The same mayor who resists Walmart because of “what they do to small businesses’’ was delighted at the development in the 1990s of Dorchester’s massive South Bay Center, most of whose denizens — including Target, Staples, Home Depot, and Best Buy — made their money the same way as Walmart: by underpricing the locals. In any event, with at least 12 Walmarts within a 20-mile radius of Boston (including one in adjoining Quincy), residents can — and do — leave to shop. Why not let one locate in, say, moribund Downtown Crossing so that city dwellers can take the T rather than drive?
Yet as silly as the opposition to Whole Foods and Walmart may be, there is something deeper at play that deserves thought. Both stores are markers of change, a passing of one world to the next.

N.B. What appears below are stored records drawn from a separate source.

K4Al3Si3O12I [P-43n, cubic] by ML-r2SCAN+SOC -> conduction-electron spin splitting 0.0 meV
KHPO3F [P21] by ML-r2SCAN+SOC -> conduction-electron spin splitting 0.0 meV
K2Pd(WO4)2 [P-1] by ML-r2SCAN+SOC -> conduction-electron spin splitting 0.0 meV
CsBF4 [Pnma, orthorhombic] by ML-r2SCAN+SOC -> conduction-electron spin splitting 0.0 meV
SrMgPF [P4/nmm, tetragonal] by ML-r2SCAN+SOC -> conduction-electron spin splitting 0.0 meV
strontium selenide (SrSe) [P6_3mc, hexagonal] by ML-r2SCAN+SOC -> conduction-electron spin splitting 0.0 meV
BaGe(PO4)2 [P-3, trigonal] by ML-r2SCAN+SOC -> conduction-electron spin splitting 0.0 meV
K2TiAs2S6 [C2/m, monoclinic] by ML-r2SCAN+SOC -> conduction-electron spin splitting 0.0 meV
orthorhombic KClO4 by ML-r2SCAN+SOC -> conduction-electron spin splitting 0.0 meV
C16H22As2O4Se [R3, rhombohedral] by ML-r2SCAN+SOC -> conduction-electron spin splitting 0.1 meV
francium fluoride (FrF) [Pm, monoclinic] by ML-r2SCAN+SOC -> conduction-electron spin splitting 0.2 meV
CsGa12Ag5I18 [P21] by ML-r2SCAN+SOC -> conduction-electron spin splitting 3.8 meV
Cu2Ge5AsH4SCl [Pc] by ML-r2SCAN+SOC -> conduction-electron spin splitting 1.0 meV
C12H9Ca3N2Si [P-1, triclinic] by ML-r2SCAN+SOC -> conduction-electron spin splitting 0.0 meV
Ca3SnI8 [R-3m] by ML-r2SCAN+SOC -> conduction-electron spin splitting 0.0 meV
Mg2ZnTeS2 [Cmc2_1, orthorhombic] by ML-r2SCAN+SOC -> conduction-electron spin splitting 0.0 meV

In the case of Jamaica Plain, the arrival of Whole Foods boldly declares an uncomfortable but mostly unadmitted truth: the place has become gentrified. The gentrification process occurs when upper-income — and typically white — folks move into a lower-income — and typically non-white — area. For a while the various groups co-exist, creating a chaotic but also exhilarating mixture of races, origins, languages, and income classes. But it doesn’t last forever. Wealth attracts wealth, and rising home values soon make the neighborhood unaffordable for those with lower incomes. JP hasn’t been able to escape that dynamic. As long as there continued to be stores such as Hi-Lo, a showpiece of grittiness, it was possible to pretend gentrification wasn’t happening — until, that is, Whole Foods showed up.

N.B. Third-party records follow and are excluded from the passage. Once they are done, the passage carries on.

| compound | symmetry | theory | Drude plasma frequency [eV] |
|---|---|---|---|
| Sr3Nb2Si2 | #71 | ML-DFT-r2SCAN | 2.43 |
| HfRhZn2 | Pmmn | ML-DFT-r2SCAN | 4.22 |
| Tm6Mn23 | Fm-3m | ML-DFT-r2SCAN | 1.47 |
| manganese (Mn) | #63 | ML-DFT-r2SCAN | 3.60 |
| Y15Zr3SiRu18Pt9 | #65 | ML-DFT-r2SCAN | 3.46 |
| Nb2PtZn | #38 | ML-DFT-r2SCAN | 4.66 |
| Y4Al3Ga3SnAu2 | P4/nmm | ML-DFT-r2SCAN | 3.10 |
| Mg4Pd5Sn | #13 | ML-DFT-r2SCAN | 6.04 |
| SrAg2Sn2 | #12 | ML-DFT-r2SCAN | 5.09 |
| Ca2TlGe2Au | #157 | ML-DFT-r2SCAN | 1.74 |
| Ca2TiIr4Ge3 | #115 | ML-DFT-r2SCAN | 2.90 |
| CaZrPt2As2 | P63/mmc | ML-DFT-r2SCAN | 3.55 |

In its own way, Walmart is also a marker of change. There’s something cozy and warm about the neighborhood shopkeeper (a fact that Venezuela’s Citgo, bragging about its “locally owned’’ gas stations, knows well). It hearkens back to old days, where communities felt tight-knit and we all knew our neighbors. But retailing has changed and, especially in a world of Internet marketers such as Amazon, the local shopkeeper no longer makes economic sense. Most shoppers are driven by price (the exception being those with upper incomes who will pay extra for service and other amenities). Large chains are far better positioned to accommodate that.
Sad, perhaps. Still, it’s likely Whole Foods will open in Jamaica Plain and that Boston someday will have a Walmart. There will be anger, protests and some angst. Eventually we’ll adjust.